PROBLEM ->
Among the lines below, keep only those from the one containing "Cu2AuZn3, P4/mmm, on" through the one containing "Pd2B, C2/m, cell", and reproduce them exactly.

INFORMATION GIVEN ->

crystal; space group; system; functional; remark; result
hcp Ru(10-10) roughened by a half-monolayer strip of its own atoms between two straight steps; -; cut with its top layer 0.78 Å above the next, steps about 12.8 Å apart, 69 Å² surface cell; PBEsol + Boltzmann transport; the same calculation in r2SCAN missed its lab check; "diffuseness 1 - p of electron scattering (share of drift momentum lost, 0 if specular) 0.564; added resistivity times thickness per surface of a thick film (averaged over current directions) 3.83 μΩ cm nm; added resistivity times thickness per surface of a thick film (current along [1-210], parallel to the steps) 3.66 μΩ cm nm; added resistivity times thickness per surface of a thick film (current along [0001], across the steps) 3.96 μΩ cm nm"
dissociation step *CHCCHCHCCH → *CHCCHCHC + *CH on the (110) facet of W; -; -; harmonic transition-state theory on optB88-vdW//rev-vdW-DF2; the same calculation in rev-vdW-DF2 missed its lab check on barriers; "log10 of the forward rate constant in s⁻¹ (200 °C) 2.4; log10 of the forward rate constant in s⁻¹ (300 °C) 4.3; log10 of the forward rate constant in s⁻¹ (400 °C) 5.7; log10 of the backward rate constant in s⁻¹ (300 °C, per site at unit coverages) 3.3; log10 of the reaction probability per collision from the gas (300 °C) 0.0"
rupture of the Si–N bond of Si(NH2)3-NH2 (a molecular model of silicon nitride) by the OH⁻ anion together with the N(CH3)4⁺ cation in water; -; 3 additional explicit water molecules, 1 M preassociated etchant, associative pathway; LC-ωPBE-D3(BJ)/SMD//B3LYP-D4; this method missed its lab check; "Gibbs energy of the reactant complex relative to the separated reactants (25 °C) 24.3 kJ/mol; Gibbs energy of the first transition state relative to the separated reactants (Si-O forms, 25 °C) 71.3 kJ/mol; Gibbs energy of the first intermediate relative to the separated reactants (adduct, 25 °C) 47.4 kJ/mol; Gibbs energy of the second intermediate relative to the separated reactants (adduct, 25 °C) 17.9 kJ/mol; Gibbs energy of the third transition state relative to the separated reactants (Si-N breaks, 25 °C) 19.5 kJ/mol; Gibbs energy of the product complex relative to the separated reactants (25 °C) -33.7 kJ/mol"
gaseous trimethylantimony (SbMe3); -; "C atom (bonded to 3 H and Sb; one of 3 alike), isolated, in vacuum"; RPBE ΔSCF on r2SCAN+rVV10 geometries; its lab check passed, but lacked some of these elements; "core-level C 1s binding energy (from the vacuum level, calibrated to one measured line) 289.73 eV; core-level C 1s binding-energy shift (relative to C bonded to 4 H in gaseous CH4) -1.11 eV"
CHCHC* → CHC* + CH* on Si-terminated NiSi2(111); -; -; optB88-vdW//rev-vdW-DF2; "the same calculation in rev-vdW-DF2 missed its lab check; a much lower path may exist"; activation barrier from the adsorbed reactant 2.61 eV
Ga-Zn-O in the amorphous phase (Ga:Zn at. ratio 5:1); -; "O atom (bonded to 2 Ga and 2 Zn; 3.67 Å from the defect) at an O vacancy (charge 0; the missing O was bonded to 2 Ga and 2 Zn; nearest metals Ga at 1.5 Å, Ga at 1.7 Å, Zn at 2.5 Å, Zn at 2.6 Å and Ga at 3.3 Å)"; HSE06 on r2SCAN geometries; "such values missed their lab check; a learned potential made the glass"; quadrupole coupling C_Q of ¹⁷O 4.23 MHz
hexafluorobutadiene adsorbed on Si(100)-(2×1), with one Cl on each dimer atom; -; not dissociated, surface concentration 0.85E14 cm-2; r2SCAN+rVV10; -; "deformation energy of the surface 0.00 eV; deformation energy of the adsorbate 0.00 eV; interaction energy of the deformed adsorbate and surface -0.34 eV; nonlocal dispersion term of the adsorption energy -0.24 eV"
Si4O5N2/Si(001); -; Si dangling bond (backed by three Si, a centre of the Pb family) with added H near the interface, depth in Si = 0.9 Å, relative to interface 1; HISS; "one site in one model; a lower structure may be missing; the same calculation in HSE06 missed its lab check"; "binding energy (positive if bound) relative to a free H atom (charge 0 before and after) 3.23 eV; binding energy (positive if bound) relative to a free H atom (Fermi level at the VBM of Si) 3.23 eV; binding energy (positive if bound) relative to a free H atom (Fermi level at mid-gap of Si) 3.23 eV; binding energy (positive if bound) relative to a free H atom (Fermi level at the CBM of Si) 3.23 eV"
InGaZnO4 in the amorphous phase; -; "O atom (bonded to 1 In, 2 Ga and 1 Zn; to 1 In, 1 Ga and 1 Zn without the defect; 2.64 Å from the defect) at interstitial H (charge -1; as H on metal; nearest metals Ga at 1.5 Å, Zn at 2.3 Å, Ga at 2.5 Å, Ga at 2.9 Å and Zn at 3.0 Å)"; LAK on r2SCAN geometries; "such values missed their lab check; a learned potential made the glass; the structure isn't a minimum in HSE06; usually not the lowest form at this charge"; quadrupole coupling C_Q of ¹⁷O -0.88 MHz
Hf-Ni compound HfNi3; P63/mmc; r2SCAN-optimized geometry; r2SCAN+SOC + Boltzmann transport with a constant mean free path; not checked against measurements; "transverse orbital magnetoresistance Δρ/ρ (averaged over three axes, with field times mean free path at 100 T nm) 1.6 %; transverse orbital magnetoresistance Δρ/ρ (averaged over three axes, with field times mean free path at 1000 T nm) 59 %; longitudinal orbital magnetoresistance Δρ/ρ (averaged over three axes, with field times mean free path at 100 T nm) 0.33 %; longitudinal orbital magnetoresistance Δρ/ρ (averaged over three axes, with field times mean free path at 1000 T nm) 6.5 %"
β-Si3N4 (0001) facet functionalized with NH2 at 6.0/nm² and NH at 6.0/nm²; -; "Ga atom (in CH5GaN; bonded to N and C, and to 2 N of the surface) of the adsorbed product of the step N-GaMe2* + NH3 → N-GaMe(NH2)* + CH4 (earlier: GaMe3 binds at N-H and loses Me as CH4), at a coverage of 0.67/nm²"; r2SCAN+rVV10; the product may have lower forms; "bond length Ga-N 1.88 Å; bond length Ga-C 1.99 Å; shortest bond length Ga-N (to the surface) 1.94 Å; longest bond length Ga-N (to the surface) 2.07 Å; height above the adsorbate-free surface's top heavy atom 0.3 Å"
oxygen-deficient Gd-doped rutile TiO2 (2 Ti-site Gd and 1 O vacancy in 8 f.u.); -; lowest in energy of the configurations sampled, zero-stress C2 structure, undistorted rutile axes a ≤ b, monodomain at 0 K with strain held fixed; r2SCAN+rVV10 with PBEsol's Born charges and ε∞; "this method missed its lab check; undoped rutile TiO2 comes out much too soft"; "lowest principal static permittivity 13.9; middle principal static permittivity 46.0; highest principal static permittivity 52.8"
...
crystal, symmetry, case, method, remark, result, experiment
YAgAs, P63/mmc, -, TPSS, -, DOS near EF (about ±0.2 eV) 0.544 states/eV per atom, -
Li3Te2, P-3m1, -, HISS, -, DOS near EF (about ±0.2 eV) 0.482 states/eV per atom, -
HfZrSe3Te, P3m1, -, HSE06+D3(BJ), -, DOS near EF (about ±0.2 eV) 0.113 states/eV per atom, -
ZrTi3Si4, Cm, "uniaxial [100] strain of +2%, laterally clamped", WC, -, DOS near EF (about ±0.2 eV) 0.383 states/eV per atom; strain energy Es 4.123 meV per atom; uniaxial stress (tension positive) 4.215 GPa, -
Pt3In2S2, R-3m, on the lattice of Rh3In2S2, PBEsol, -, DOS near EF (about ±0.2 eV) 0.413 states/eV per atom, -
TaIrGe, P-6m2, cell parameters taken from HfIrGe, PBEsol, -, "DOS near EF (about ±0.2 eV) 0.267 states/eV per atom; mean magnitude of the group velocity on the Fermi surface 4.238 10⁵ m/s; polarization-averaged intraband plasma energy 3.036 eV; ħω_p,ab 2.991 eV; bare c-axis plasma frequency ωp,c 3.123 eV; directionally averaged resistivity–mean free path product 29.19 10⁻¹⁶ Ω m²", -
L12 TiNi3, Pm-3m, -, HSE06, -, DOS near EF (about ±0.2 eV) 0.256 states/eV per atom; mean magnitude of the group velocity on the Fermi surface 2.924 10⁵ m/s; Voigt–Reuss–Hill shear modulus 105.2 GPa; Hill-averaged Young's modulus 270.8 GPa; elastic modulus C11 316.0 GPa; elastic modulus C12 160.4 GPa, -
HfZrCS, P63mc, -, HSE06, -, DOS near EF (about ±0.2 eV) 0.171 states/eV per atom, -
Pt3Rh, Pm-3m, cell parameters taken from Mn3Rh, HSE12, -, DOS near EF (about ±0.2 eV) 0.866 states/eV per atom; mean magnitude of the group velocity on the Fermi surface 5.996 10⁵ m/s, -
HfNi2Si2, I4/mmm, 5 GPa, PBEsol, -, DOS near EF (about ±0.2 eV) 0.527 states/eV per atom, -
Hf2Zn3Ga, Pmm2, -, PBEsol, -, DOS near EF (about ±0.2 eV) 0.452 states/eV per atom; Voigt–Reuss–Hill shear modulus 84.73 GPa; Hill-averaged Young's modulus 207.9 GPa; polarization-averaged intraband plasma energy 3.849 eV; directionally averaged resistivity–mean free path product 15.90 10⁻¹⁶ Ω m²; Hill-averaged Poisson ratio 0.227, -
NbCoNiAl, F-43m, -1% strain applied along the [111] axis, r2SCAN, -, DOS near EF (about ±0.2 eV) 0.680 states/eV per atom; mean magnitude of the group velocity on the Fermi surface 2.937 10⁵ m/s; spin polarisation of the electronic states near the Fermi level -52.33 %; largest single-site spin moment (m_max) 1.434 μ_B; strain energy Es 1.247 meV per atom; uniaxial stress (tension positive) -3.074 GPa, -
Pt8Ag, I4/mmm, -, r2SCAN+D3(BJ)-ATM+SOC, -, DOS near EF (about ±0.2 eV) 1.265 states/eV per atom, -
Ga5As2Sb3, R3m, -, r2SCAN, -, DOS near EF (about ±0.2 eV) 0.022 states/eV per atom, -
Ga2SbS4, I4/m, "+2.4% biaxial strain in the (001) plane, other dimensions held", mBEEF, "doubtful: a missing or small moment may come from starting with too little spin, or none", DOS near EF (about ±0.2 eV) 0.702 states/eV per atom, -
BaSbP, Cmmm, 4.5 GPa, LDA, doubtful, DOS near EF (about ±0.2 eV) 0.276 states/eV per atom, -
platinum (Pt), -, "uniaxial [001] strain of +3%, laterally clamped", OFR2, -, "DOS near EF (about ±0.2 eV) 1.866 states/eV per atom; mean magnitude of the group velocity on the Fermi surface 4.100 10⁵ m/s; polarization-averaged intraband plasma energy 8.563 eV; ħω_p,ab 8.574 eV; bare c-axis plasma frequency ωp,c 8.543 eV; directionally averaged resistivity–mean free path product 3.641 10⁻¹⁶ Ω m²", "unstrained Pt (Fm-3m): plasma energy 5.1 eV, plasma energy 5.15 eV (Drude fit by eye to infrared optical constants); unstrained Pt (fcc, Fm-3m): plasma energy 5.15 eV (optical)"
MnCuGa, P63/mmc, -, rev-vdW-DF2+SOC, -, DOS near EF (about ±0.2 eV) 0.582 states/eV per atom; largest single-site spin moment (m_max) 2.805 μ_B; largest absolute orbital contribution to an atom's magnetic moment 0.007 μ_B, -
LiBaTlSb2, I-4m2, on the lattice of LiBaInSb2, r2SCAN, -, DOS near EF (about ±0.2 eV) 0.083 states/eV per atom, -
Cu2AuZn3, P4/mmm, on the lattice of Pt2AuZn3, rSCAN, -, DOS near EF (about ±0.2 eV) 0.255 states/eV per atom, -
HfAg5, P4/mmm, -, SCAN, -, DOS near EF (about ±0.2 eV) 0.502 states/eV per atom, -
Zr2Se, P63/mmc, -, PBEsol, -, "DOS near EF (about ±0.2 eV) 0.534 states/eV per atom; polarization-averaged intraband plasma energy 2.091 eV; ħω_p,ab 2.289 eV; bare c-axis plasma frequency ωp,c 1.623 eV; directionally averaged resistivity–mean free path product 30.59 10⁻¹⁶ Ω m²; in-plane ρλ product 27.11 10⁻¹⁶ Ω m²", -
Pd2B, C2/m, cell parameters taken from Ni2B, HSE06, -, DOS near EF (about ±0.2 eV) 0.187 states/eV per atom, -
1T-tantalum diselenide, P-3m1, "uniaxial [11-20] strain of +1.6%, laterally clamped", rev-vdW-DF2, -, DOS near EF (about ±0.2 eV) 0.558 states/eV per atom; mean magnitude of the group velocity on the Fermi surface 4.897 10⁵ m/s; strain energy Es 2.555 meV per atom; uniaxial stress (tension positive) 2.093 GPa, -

ANSWER ->
Cu2AuZn3, P4/mmm, on the lattice of Pt2AuZn3, rSCAN, -, DOS near EF (about ±0.2 eV) 0.255 states/eV per atom, -
HfAg5, P4/mmm, -, SCAN, -, DOS near EF (about ±0.2 eV) 0.502 states/eV per atom, -
Zr2Se, P63/mmc, -, PBEsol, -, "DOS near EF (about ±0.2 eV) 0.534 states/eV per atom; polarization-averaged intraband plasma energy 2.091 eV; ħω_p,ab 2.289 eV; bare c-axis plasma frequency ωp,c 1.623 eV; directionally averaged resistivity–mean free path product 30.59 10⁻¹⁶ Ω m²; in-plane ρλ product 27.11 10⁻¹⁶ Ω m²", -
Pd2B, C2/m, cell parameters taken from Ni2B, HSE06, -, DOS near EF (about ±0.2 eV) 0.187 states/eV per atom, -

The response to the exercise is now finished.